An article by Niki Kelly appearing in the Fort Wayne Journal Gazette exposed a bipartisan problem deeply rooted in Indiana election law[March 20, 2008] Kelly reported that Governor Daniels received $608,000 in donations from LLC’s. One of his rivals for governor accepted another $250,000. Indiana limits campaign contributions from corporations or labor unions to no more than $5000 apportioned among all candidates for state office. Political Action Committees (PACs) and individuals generally may donate until it hurts. There are no statutory limits. So, why are LLCs treated like people and PACs? The answer: no principled reason. The LLC loophole is big enough to drive truckloads of influence through and should be plugged.
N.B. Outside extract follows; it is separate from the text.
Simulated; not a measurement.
{"formula": "Hf2Pd8P", "space_group": "Immm", "property": "relaxed structure and formation energy", "method": {"name": "r²SCAN", "program": "dft", "known_error": "On alloys and other crystals with few anions or none in our tests, it missed measured formation enthalpies by 0.05 eV per atom and volumes by 1.5% on average. Its competing phases and elements may have used any of our builds. Put on one zero, their energies agreed within 0.13 meV per atom in nine of ten, but about one magnetic run in fifty ended in another state."}, "notes": ["A learned potential took the relaxation's first steps, and DFT finished it. No distortion of lower symmetry was looked for, except any that an order of spins or orbitals brings, so the crystal may be unstable against one.", "The values with spin–orbit coupling rest on a further run, with no atom moved. All the others leave it out.", "The hull is built from a list of measured and predicted phases of these elements, in the same method. Most of those were relaxed by a learned potential and then loosely by DFT, which in a few left the potential's cell as it was.", "In our tests the cohesive energies of 22 transition metals missed by 0.4 eV per atom on average, and a compound carries its elements' errors in proportion.", "The states at the Fermi level are averaged over about 0.1 eV.", "A label such as Pd1 counts that element's sites, in the structure's order.", "The formation energy is relative to hcp Hf, fcc Pd (ferromagnetic in r²SCAN, unlike the real metal; the moments lower that metal by about 10 meV per Pd atom) and black P (measured enthalpies usually start from red P or else from white P, which lies higher).", "Our list of phases has no other structure of this formula, so none was compared."], "structure": {"cell": {"a": 4.597, "b": 5.633, "c": 13.456}, "sites": [["Hf", "4i", 0, 0, 0.188], ["Pd", "4g", 0, 0.255, 0], ["Pd", "4j", 0.5, 0, 0.3084], ["Pd", "8l", 0, 0.2565, 0.3708], ["P", "2c", 0.5, 0.5, 0]], "relaxed_in": "r²SCAN", "before_relaxation": {"source": "a calculated one from the Alexandria database", "space_group": "Immm", "cell": {"a": 4.625, "b": 5.673, "c": 13.56}, "sites": [["Hf", "4i", 0, 0, 0.1879], ["Pd", "4g", 0, 0.2548, 0], ["Pd", "4j", 0.5, 0, 0.3082], ["Pd", "8l", 0, 0.2565, 0.3705], ["P", "2c", 0.5, 0.5, 0]]}}, "values": {"formation_energy_eV_per_atom": -0.733, "energy_above_hull_meV_per_atom": 63, "cohesive_energy_eV_per_atom": 5.18, "band_gap_eV": 0.0, "states_at_fermi_level_per_eV_per_atom": 0.25, "unenhanced_sommerfeld_coefficient_mJ_per_K2_per_mol_of_atoms": 0.58, "density_g_per_cm3": 11.81, "volume_Å3_per_atom": 15.84, "magnetic_order": "none", "formation_energy_with_spin_orbit_eV_per_atom": -0.731, "band_gap_with_spin_orbit_eV": 0.0, "states_at_fermi_level_with_spin_orbit_per_eV_per_atom": 0.25, "dimensions_of_bonding": 3, "is_polar": false, "nearest_neighbours_Å": {"Pd–P": 2.26, "Pd–Pd": 2.74, "Hf–Pd": 2.79}, "neighbours": {"Hf": "12 Pd at 2.79 to 2.91 Å [anticuboctahedron]", "Pd1": "2 P at 2.68 Å, 8 Pd at 2.76 to 2.92 Å and 2 Hf at 2.91 Å", "Pd2": "8 Pd (2 at 2.77, 4 at 2.84 and 2 at 2.92 Å) and 4 Hf (2 at 2.81 and 2 at 2.82 Å) [anticuboctahedron]", "Pd3": "1 P at 2.26 Å, 7 Pd at 2.74 to 2.89 Å and 3 Hf (2 at 2.79 and 1 at 2.85 Å)", "P": "8 Pd (4 at 2.26 and 4 at 2.68 Å) [distorted PPd₈ cube]"}, "lowest_mixture_of_other_formulas": [{"formula": "HfPd5P", "space_group": "P4/mmm", "share_of_atoms": 0.636, "formation_energy_eV_per_atom": -0.747, "structure_is_from": "Alexandria"}, {"formula": "HfPd3", "space_group": "P6_3/mmc", "share_of_atoms": 0.364, "formation_energy_eV_per_atom": -0.881, "structure_is_from": "the Materials Project"}], "energy_above_that_mixture_meV_per_atom": 63}, "notes_on_the_results": {"notes": ["No lower state came from starting with parallel spins."]}, "run_times": {"relaxation_and_ground_state": ["The learned potential PET-MAD, first guess at the structure, which DFT may not use (11 atoms): 13 s on 4 vCPUs (Intel Xeon).", "r²SCAN single point, 5 runs (11 atoms): from 7 s (200 k-points, light settings) to 32 s (200 k-points, spin-polarised, light settings) on 4 vCPUs, summing to 1.8 min.", "r²SCAN relaxation (11 atoms, 240 k-points, 5 steps): 14 s on 16 vCPUs (Intel Xeon).", "r²SCAN single point with band energies (11 atoms, 240 k-points, bands at 220 k-points): 15 s on 16 vCPUs (Intel Xeon).", "r²SCAN single point with density of states (11 atoms, 135 k-points, 1,080-point k-mesh for the density of states): 13 s on 16 vCPUs (Intel Xeon).", "r²SCAN+SOC single point with density of states (11 atoms, 135 k-points, 1,080-point k-mesh for the density of states): 64 s on 16 vCPUs (Intel Xeon).", "Together these used 36 vCPU-minutes."]}}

The Limited Liability Company (sometimes referred to as the Limited Liability Corporation) is a recent legal invention. It combines some of the convenience features of a partnership with those of a corporation and, in some cases, garners favorable tax treatment, all of which add up to sound business reasons and account for the recent popularity of the LLC as a way of doing business. Indiana’s failure to impose contribution limits on LLCs, though, completely eviscerates what voters rightly believe to be sound restrictions on campaign contributions imposed by Indiana statutory law. Here’s why: as some state’s election commissions have noted, LLCs pose a problem, if unregulated, because their “members” can be individuals, partnerships, or corporations. Most states have taken action to limit corporate contributions just as Indiana has done. However, if left completely unrestricted, corporations are free to increase their contributions far beyond the limits imposed by Indiana law by forming or joining LLCs. At least two states, Texas and Tennessee, have refused to yield to the temptation to permit this practice, finding, in effect, that turning a completely blind eye exalts form over substance. In 2005, the Tennessee Attorney General reasoned that individual campaign contributions, if paid through an LLC as “a conduit” could be attributed to the individual, basing his opinion on similar treatment imposed by Federal rules [then, 11 CFR § 110 (e),(g), now 11 CFR 110.1 et. seq.]. Texas’ Ethics Commission concluded in an Advisory opinion issued December 12, 1997 that LLCs (whether organized in Delaware or Texas) were subject to contribution limits imposed by Texas law on a “quacks like a duck” basis. If the LLC engaged in the kind of corporate business that prompted regulation of corporations, it would be treated like a corporation and subjected to the limitations on corporate contributions found in Texas law. Current Federal election law regulates contributions by LLCs depending on their “election” for treatment under the tax code. If no election is made, the LLC is treated as a partnership.
The Pew Center maintains an ongoing research project, monitoring progress toward true election reform among the states. Tellingly, Pew grades Indiana a solid “C” respecting the Hoosier state’s efforts to improve campaign disclosure rules. [http://www.pewcenteronthestates.org/states_rankings.aspx?abrv=IN] While that is up from the “F” we received from Pew in 2005, the score improved on the basis that the state made electronic reporting mandatory and improved the quality of information that must be lodged. However, it would appear that Indiana’s GPA is profiting from “grade inflation.”
The LLC loophole does grave mischief in two serious ways: first, it removes the legislative caps placed on corporations by permitting corporations to make unlimited donations by becoming “members” in an LLC, a process that takes a minimum of paperwork and minutes, if not seconds, to accomplish and, second, it permits individuals to make donations completely free of the disclosure requirements Pew highlighted as the basis for our improved grades. Indiana’s political leaders—who outsourced the State’s willingness to raise tolls on its single toll road—won’t have the political courage to exercise control over LLCs through administrative oversight. Our election commission invites the foxes in to guard the hen house. The commission is composed solely of representatives hand picked by state party leadership. Thus, unlike Texas and Tennessee, who were able to instruct LLCs to behave based upon rational interpretation of legal principles, it will be necessary for Hoosier voters to get the job done by insisting on legislation spelling out just how LLCs are to be treated. The Commission is unlikely to have the moral courage to initiate reforms on its own.
Is a little thing like regulating LLCs important? Consider what we know of our politicians as a result of the current Federal reforms. A recent search of Senator Bayh’s filings reveals that the Senator has received $131,250.00 from Goldman Sachs, the brokerage that arranged both the toll road and Lucas (Colts) stadium financing. There, the decision to issue “auction-rate” securities proved a costly mistake. Following collapse of the credit markets, interest rates on the original bonds jumped as high as fifteen percent (15%) and the IFA (Indiana Finance Authority) will have to pay millions more in “fees” to refinance. While financing the very same project twice might please the underwriting community it does nothing for taxpayers except to extend the risk of default.